Passage provided -
···

Re: Question about baseline textual parser performance (wrt binary ones) from Tatu Saloranta on 2006-10-13 (public-exi@w3.org from October 2006)

From: Tatu Saloranta <tsaloranta@gmail.com>
Date: Fri, 13 Oct 2006 11:02:37 -0700
To: public-exi@w3.org
Message-ID: <5f7770580610131102v62772617n692274afd507d803@mail.gmail.com>

On 10/13/06, Vogelheim, Daniel <daniel.vogelheim@siemens.com> wrote:
> Hello Tatu,
>
> Many thanks for taking an interest in the work of the EXI working group.

Thank you for working on the EXI publication! Measuring performance
takes lots of work, but is essential for rational decisions on
choosing right components.

...
> Our measurements include both the JAXP parser (i.e. the standard JDK
> parser, whatever that happens to be) and an optimized parser. The

Ok. So that would be Xerces (2.7.x for JDK 5). This is good, and what
I was looking for.

...
> respective best of breed. A slightly different way of putting it is: A
> performance oriented developer would almost certainly use an optimized
> implementation before considering a change in the underlying format. Our

Makes sense -- and I think it is a very important question to answer;
not having reliable data has already caused some confusion regarding
specific value of proposed binary xml implementations.

...
> The actual performance differential varies greatly between test
> documents and use cases.

Definitely, I understand this. In general, I have paid closest
attention to median (for the particular set of docs I have used,
amounting to about 60), as well as correlation to size. But latter is
more relevant wrt. implementations -- some have significantly higher
per-document overhead than others.

...
> When browsing over the individual test cases I regularly see a factor of
> 1.5x, and there are a number of test cases where we see a factor of 2x.
> (Over real world test data, representing various use cases.)

Is this between default JAXP parser and the fastest textual one (from
Fujitsu) you have access to?

This would make sense, given performance characteristics I have seen.
My gut feeling is that highest achievable implementation-specific
improvement (on java platform, textual xml, medium-to-large sized,
simpleish documents [not very attribute or namespace heavy]) is
somewhere close to 2x (compared to jaxp-default baseline). I can be
wrong there, of course, just seems to go that way. ;-)

...
> I suspect we won't be incorporating additional parsers into the test
> suite at this stage, but I would hope that by including JAXP parsing we
> already meet your requirement.

Actually this does cover my needs well: I was specifically thinking of
Xerces, which happens be the default JAXP implementation. The only
caveat is that JDK tends to use somewhat outdated versions, but since
performance changes to Xerces are quite gradual, this probably does
not have huge effect.

> Tatu, I hope this helps. Please let me (and the list) know if you have
> additional questions.

It does answer my question. Thank you again for taking your time to
explain the approach,

-+ Tatu +-

Received on Friday, 13 October 2006 18:02:49 UTC

···

Work to complete - According to the email about textual parser performance, roughly how many docs were in the particular set that Tatu used?

Provided information -

···

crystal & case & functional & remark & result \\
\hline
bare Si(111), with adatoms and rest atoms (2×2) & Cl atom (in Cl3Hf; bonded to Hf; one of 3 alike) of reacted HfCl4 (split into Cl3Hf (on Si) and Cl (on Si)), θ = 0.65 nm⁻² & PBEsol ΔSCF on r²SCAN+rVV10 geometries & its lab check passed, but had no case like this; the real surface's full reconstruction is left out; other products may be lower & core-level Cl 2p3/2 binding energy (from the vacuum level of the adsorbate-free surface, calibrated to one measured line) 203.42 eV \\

···

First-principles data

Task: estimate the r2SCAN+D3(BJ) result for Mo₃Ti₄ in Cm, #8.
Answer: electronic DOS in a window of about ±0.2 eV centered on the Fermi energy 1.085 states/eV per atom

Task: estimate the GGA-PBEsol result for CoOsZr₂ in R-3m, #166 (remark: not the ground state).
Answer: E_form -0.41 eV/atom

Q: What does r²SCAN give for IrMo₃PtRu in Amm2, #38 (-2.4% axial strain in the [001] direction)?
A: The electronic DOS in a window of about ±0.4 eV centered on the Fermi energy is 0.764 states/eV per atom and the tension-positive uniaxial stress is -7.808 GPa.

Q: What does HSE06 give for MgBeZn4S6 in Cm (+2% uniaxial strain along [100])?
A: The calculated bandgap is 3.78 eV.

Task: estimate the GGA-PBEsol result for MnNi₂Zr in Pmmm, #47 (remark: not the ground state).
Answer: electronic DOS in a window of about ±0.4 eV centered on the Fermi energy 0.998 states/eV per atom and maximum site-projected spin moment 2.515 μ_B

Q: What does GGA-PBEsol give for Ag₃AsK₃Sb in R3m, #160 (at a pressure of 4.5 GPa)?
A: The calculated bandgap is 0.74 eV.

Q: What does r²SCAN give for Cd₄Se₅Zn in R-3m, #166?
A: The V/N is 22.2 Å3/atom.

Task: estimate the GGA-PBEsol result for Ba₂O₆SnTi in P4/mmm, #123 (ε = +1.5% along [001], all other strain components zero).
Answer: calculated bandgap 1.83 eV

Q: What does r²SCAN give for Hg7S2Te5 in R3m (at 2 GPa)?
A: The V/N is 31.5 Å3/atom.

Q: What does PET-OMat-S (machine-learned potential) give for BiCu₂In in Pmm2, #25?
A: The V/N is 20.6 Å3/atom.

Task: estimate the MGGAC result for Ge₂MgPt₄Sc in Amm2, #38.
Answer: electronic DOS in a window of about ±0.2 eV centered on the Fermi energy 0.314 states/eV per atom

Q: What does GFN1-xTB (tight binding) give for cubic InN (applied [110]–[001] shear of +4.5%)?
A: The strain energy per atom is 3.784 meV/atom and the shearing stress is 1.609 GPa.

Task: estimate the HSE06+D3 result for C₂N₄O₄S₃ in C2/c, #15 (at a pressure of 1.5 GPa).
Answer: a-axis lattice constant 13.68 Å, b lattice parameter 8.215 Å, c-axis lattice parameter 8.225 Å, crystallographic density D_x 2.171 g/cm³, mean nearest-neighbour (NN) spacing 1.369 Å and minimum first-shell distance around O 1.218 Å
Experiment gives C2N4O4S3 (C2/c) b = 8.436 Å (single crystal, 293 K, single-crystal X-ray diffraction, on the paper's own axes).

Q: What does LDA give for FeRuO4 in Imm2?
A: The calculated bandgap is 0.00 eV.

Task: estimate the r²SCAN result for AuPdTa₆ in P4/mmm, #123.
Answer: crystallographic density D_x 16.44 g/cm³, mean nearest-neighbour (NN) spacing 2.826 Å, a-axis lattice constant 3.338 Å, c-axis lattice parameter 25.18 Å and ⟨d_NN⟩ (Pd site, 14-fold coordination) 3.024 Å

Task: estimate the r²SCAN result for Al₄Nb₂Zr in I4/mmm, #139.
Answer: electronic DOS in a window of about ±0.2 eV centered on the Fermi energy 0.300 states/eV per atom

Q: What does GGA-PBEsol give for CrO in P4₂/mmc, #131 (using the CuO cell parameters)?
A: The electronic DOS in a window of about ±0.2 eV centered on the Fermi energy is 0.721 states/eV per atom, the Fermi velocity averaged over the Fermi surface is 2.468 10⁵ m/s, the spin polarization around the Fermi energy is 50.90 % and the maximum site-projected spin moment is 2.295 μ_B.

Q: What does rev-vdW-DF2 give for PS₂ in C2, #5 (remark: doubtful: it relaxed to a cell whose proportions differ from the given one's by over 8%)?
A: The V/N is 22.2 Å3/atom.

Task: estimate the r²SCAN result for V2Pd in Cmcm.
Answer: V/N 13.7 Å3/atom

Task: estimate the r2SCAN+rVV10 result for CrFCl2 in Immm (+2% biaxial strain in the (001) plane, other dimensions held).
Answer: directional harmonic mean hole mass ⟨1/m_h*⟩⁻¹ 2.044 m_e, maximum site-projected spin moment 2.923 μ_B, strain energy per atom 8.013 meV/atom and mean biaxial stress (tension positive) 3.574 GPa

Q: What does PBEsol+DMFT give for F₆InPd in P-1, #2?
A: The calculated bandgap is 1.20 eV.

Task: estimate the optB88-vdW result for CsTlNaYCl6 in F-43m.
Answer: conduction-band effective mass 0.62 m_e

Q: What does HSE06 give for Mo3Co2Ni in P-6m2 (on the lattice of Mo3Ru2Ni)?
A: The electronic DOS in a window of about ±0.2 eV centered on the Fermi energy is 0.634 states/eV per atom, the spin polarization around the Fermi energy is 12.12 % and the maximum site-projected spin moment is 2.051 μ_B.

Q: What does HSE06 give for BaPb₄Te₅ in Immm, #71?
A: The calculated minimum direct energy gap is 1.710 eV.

···

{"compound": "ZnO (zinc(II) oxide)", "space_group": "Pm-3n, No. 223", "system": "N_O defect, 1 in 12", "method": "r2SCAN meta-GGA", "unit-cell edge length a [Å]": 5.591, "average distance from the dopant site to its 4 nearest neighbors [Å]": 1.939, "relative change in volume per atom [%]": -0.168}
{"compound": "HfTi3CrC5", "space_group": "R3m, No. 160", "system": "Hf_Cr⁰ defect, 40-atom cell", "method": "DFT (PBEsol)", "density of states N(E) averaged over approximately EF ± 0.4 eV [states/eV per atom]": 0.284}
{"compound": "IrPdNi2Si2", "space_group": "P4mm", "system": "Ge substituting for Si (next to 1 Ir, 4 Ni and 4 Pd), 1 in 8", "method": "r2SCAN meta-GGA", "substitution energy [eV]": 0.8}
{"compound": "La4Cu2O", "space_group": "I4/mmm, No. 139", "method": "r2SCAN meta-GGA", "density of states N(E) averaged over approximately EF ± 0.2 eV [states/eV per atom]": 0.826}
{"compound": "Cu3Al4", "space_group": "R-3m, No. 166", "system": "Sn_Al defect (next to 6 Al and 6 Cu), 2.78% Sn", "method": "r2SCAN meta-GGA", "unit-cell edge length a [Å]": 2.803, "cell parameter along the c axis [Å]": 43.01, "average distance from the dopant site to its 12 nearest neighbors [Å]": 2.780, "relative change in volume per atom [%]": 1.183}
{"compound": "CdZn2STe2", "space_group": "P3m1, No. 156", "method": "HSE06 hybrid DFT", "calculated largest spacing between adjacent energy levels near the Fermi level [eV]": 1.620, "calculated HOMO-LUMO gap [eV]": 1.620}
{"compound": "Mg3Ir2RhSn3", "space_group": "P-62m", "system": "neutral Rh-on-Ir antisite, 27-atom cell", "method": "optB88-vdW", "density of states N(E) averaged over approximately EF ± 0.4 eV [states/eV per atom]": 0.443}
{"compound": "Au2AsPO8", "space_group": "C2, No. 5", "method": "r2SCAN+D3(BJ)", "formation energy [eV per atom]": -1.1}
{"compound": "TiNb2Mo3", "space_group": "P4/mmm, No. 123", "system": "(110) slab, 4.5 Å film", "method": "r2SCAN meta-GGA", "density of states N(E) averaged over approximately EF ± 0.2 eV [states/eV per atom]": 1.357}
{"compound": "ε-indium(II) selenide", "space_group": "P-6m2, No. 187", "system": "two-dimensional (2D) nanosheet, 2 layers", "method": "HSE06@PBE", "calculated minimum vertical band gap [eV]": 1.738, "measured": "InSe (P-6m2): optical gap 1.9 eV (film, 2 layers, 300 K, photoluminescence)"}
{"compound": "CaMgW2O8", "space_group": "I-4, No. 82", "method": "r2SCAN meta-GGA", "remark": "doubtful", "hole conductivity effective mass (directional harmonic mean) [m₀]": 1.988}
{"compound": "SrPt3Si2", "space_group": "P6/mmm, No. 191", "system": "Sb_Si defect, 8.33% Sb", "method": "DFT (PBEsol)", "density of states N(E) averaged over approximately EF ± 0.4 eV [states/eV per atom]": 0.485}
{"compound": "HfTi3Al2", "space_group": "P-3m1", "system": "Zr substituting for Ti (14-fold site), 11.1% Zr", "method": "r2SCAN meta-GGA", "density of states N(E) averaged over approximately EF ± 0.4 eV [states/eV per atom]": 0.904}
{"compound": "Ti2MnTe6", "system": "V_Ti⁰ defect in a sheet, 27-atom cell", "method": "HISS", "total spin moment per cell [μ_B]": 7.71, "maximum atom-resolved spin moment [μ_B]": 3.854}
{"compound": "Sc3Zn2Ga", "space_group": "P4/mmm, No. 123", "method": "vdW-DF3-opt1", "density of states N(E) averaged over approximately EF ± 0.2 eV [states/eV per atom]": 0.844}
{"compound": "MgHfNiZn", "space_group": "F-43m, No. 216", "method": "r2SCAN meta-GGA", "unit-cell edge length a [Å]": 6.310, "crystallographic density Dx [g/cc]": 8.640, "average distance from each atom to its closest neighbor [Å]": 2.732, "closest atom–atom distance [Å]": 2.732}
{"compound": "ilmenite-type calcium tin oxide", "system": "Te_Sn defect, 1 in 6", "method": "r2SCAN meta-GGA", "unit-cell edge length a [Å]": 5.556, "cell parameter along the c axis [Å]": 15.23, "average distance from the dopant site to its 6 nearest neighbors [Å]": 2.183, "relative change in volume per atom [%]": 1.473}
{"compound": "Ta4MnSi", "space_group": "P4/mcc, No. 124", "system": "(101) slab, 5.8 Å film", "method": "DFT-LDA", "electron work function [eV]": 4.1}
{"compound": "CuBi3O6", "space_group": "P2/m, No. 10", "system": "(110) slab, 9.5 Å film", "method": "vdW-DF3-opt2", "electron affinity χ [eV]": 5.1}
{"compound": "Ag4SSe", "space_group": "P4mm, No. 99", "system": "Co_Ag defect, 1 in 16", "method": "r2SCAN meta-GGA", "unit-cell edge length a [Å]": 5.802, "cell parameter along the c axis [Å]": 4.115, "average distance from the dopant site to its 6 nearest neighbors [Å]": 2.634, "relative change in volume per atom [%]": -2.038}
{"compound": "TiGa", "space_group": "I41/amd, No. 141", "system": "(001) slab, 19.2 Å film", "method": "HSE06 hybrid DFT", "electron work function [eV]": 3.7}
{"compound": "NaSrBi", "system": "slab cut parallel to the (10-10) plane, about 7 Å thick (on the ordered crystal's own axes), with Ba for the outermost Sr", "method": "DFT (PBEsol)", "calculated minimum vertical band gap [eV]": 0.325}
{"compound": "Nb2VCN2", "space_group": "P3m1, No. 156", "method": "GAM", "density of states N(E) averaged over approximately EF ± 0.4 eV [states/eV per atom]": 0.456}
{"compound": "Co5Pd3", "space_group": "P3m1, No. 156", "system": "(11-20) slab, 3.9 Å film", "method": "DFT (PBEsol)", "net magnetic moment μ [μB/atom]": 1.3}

···

Completed task - About 60.